● SOURCE EXTRACT
I rarely post on TL but wanted to share a few of my thoughts in the hope that it might be of help to you as you decide your next steps.

 

Your effort is applaudable; however, you have expended all your effort in what is the most difficult methodology in trading -- trade based on price patterns. I know of no [yes, I said no] CTA or traders, who make a living, that trade based on “pure” price patters. Unfortunately, most of the debutant self-teaching traders trade price patters and they fail.

 

Why is trading price patters difficult? In my opinion, there are two reasons for it:

  1. Financial markets are complex systems. The characteristics of a complex system are:



    1. the behavior of any individual market participant is independent of the aggregate behavior of the system;

    2. they consistently produce classes of patterns, but it is impossible to predict when an instance of a patterns belonging to a class might occur, or the exact pattern of that instance. For example, during the tech bubble everyone knew there will be an impending correction (a class of pattern), but predicting when that correction would start (instance of a class of pattern) or how the pattern would look (exact pattern of the instance) was not possible;

    3. Given that instances of a class of pattern are dissimilar, it is impossible to describe them algorithmically. This has a huge implication on using statistical methods on price and volume; The statistical methods should be used only on classes of patterns generated by the system; but I digress.

    4. Patterns occur at different scales: micro, macro, and everywhere in between.

    [*]Price pattern is a first order approximation of order flow. I define order flow as the result of the effort made by “buyers” and “sellers”, each trading to fulfill their objective (whatever that objective might be).

● PROBLEM DETAILS
Check each statement against the post above on trading price patterns. Reply yes if it agrees with the post or no if it does not, and quote the deciding words exactly.
1. The writer posts on TL frequently.
2. The writer regards price pattern as a first order approximation of order flow.
3. In a complex system, patterns are confined to the macro scale.

● INFORMATION SUPPLIED
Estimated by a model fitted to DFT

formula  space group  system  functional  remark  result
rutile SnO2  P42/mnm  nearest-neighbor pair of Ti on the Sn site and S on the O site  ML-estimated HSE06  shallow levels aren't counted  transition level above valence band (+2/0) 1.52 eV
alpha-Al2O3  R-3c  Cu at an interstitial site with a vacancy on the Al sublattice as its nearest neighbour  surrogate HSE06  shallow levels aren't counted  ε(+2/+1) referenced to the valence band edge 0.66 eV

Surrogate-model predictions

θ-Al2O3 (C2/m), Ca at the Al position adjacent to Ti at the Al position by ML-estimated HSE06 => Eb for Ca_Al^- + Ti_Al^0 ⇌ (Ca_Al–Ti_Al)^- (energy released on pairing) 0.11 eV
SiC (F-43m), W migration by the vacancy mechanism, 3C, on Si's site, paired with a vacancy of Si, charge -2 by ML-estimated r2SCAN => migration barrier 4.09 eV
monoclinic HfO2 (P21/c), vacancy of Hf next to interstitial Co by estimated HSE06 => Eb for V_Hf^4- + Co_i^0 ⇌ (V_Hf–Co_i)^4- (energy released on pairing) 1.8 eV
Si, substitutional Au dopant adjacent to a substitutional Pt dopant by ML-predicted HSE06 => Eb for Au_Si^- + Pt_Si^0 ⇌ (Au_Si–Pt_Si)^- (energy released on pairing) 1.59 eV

--

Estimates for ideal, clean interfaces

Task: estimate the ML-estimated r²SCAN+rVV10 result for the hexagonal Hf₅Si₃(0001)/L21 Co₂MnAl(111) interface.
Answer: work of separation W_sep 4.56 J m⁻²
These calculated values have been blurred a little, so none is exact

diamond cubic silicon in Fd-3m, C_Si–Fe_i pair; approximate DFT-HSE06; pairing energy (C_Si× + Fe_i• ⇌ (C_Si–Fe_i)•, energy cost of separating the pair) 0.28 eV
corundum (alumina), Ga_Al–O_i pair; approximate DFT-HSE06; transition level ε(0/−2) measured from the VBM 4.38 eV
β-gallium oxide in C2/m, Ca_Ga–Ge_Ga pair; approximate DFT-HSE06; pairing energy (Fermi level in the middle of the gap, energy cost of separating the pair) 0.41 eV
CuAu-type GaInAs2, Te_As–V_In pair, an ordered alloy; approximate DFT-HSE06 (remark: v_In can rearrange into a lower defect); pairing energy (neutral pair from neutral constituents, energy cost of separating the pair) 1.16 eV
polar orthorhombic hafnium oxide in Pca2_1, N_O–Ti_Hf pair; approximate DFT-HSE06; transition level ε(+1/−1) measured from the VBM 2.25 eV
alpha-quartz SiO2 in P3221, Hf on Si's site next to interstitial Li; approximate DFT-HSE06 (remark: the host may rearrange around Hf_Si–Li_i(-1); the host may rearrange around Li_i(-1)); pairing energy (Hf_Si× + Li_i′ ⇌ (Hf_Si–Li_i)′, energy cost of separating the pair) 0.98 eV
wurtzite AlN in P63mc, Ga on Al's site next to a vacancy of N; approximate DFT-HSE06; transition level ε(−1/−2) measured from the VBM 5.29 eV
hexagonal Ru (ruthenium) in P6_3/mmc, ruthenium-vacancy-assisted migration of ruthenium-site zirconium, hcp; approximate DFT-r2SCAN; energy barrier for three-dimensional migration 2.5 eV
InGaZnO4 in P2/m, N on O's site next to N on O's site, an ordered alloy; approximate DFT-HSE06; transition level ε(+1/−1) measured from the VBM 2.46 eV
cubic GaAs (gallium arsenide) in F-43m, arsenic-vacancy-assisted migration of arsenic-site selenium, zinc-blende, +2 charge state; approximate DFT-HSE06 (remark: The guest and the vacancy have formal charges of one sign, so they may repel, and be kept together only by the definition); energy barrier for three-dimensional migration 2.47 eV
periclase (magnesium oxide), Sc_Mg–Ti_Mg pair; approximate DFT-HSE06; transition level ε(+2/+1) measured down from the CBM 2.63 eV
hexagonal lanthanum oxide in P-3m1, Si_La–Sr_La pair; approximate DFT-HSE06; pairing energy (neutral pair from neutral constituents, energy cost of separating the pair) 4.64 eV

● REPLY TO THE EXERCISE
1. No: "I rarely post on TL"
2. Yes: "Price pattern is a first order approximation of order flow."
3. No: "Patterns occur at different scales: micro, macro, and everywhere in between."